What you will do: In the discussion of drug and alcohol abuse in Dawn's life, what does her Papaw make himself?

Drug and Alcohol Abuse

Substance use and abuse is rampant in Dawn’s life. Early in the novel, Dawn references her mother’s alcoholism. Whenever she enters a new room, it is often littered with beer cans, and someone is drinking or drunk or has fallen into a drugged-out stupor. Her Papaw makes his own corn liquor, to which she has easy access, and she later assists in Hubert’s illegal alcohol operation. Substance abuse pervades the atmosphere like a thick fog that keeps many people in her community stuck. At 15 years old, Dawn is desensitized to the drug use she witnesses, and even seems to expect it for herself. In this sense, it represents the cyclical nature of her family members’ habits: like her mother, Dawn turns to alcohol to drown out her pain, despite resenting her mother for her addiction and the consequences it has on the family.

Looking back, Dawn realizes that many of the people she knows are abusing the drug Oxycodone. Drugs like Oxycodone have ravaged the region where Dawn grows up, wherein many towns face similar economic struggles to Canard County. Substance abuse signifies their feelings of defeat in the face of obstacles they feel are beyond their control, like losing a spouse, in Momma’s case, or facing the threat of lost employment, like the coal company employees.

Data extract:
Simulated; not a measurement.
{"formula": "Bi2Ir2O7", "space_group": "Fd-3m", "property": "electron–phonon coupling and superconductivity", "method": {"name": "An attempt at harmonic phonons and their coupling to the electrons by linear response in r²SCAN, without spin–orbit coupling", "program": "dft", "known_error": "In our tests, several metals that have been made had an imaginary phonon in PBEsol, and of the 48 that didn't, three had one in r²SCAN."}, "values": {"electron_phonon_coupling_lambda": null, "superconducting_temperature_K": null}, "structure": {"origin_choice": 2, "cell": {"a": 10.333}, "sites": [["Bi", "16c", 0, 0, 0], ["Ir", "16d", 0.5, 0.5, 0.5], ["O", "8a", 0.125, 0.125, 0.125], ["O", "48f", 0.4191, 0.125, 0.125]], "relaxed_in": "r²SCAN", "starting_structure": "a calculated one from the Materials Project"}, "measured": ["The measured Sommerfeld coefficient is 16 mJ/K² per mole of formula units, in zero field, from 0.05 to 4 K, from the heat capacity, on a single crystal (Qi et al., arXiv:1201.0538, 2012).", "A measured coefficient includes the enhancement of the electrons' mass by phonons and by spin fluctuations."], "ground_state": {"method": "r²SCAN", "program": "dft", "energy_above_hull_meV_per_atom": 0, "magnetic_order": "none"}, "notes_on_the_results": {"notes": ["No value is given. In r²SCAN it has an imaginary harmonic phonon, of 1.6i meV at q = (0.5, 0.5, 0.5) in the reciprocal axes of the cell that is given, which is small enough to be an error of the meshes or the functional. In that phonon, Bi has 91% of the atoms' mean square displacement. Of the mean square motion between Bi and its nearest neighbours (O), nearly all is across the bonds. There were 2 runs, in which the phonons' mesh, the k-points and the Fermi surface's mesh stood for supercells of the following widths. At 15, 29 and 88 Å, a calculated phonon was imaginary, at 1.6i meV. At 15, 44 and 88 Å, the same happened. Spin–orbit coupling is left out, which may matter with Bi and Ir."]}, "run_times": {"this_property": ["r²SCAN single point, 2 runs (22 atoms): 9 s (4×4×4 k-mesh) and 16 s (7×7×7 k-mesh) on 4 vCPUs (AMD EPYC).", "r²SCAN relaxation (22 atoms, 5×5×5 k-mesh, 3 steps): 9 s on 16 vCPUs (AMD EPYC).", "r²SCAN DFPT electron–phonon coupling with its ground state, Boltzmann resistivity and Eliashberg equations, stopped early after an imaginary phonon, 2 runs (22 atoms, 2×2×2 q-mesh): 26 min (4×4×4 k-mesh) and 51 min (6×6×6 k-mesh) on 60 vCPUs (Intel Xeon).", "Together these used 77 vCPU-hours."]}}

Answer box: His own corn liquor.